→ REQUIREMENT
Lines before the one containing "r2SCANh & -1.57 & - \\" are excluded; reproduce that line and all lines after it in the entries below, exactly.

(Dataset entries)
_ _ _ _ _

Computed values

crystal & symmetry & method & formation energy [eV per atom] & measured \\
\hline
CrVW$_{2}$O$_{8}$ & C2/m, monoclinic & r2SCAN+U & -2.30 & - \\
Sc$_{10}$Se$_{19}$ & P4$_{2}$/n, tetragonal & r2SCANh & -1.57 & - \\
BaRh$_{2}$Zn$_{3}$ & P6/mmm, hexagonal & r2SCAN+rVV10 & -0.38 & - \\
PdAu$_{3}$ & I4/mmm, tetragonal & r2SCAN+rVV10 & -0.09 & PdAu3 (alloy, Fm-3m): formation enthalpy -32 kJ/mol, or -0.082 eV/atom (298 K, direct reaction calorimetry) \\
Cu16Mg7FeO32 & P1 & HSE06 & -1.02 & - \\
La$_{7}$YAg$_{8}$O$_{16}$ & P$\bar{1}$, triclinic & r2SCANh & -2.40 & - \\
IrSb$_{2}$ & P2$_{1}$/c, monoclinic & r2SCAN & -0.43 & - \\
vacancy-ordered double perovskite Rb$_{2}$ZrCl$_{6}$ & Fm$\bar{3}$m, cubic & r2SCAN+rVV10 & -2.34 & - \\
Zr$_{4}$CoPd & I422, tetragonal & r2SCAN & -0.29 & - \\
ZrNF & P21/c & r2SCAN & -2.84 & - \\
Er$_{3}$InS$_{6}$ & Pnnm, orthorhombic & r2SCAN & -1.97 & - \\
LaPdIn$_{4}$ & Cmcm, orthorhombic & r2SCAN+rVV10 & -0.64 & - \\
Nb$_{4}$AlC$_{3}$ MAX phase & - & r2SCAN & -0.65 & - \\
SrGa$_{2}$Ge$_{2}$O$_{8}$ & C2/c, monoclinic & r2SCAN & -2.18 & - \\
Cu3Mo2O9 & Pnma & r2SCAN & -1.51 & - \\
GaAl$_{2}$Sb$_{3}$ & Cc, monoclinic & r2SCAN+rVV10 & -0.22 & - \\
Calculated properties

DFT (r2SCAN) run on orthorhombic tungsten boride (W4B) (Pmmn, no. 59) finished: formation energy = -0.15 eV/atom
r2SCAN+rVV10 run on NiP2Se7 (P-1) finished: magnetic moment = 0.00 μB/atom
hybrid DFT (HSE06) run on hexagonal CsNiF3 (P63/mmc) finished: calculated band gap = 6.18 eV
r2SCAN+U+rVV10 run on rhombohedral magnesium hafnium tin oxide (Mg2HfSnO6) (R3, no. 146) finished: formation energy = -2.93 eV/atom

_ _ _ _ _

→ RESPONSE AREA
Sc$_{10}$Se$_{19}$ & P4$_{2}$/n, tetragonal & r2SCANh & -1.57 & - \\
BaRh$_{2}$Zn$_{3}$ & P6/mmm, hexagonal & r2SCAN+rVV10 & -0.38 & - \\
PdAu$_{3}$ & I4/mmm, tetragonal & r2SCAN+rVV10 & -0.09 & PdAu3 (alloy, Fm-3m): formation enthalpy -32 kJ/mol, or -0.082 eV/atom (298 K, direct reaction calorimetry) \\
Cu16Mg7FeO32 & P1 & HSE06 & -1.02 & - \\
La$_{7}$YAg$_{8}$O$_{16}$ & P$\bar{1}$, triclinic & r2SCANh & -2.40 & - \\
IrSb$_{2}$ & P2$_{1}$/c, monoclinic & r2SCAN & -0.43 & - \\
vacancy-ordered double perovskite Rb$_{2}$ZrCl$_{6}$ & Fm$\bar{3}$m, cubic & r2SCAN+rVV10 & -2.34 & - \\
Zr$_{4}$CoPd & I422, tetragonal & r2SCAN & -0.29 & - \\
ZrNF & P21/c & r2SCAN & -2.84 & - \\
Er$_{3}$InS$_{6}$ & Pnnm, orthorhombic & r2SCAN & -1.97 & - \\
LaPdIn$_{4}$ & Cmcm, orthorhombic & r2SCAN+rVV10 & -0.64 & - \\
Nb$_{4}$AlC$_{3}$ MAX phase & - & r2SCAN & -0.65 & - \\
SrGa$_{2}$Ge$_{2}$O$_{8}$ & C2/c, monoclinic & r2SCAN & -2.18 & - \\
Cu3Mo2O9 & Pnma & r2SCAN & -1.51 & - \\
GaAl$_{2}$Sb$_{3}$ & Cc, monoclinic & r2SCAN+rVV10 & -0.22 & - \\
Calculated properties

DFT (r2SCAN) run on orthorhombic tungsten boride (W4B) (Pmmn, no. 59) finished: formation energy = -0.15 eV/atom
r2SCAN+rVV10 run on NiP2Se7 (P-1) finished: magnetic moment = 0.00 μB/atom
hybrid DFT (HSE06) run on hexagonal CsNiF3 (P63/mmc) finished: calculated band gap = 6.18 eV
r2SCAN+U+rVV10 run on rhombohedral magnesium hafnium tin oxide (Mg2HfSnO6) (R3, no. 146) finished: formation energy = -2.93 eV/atom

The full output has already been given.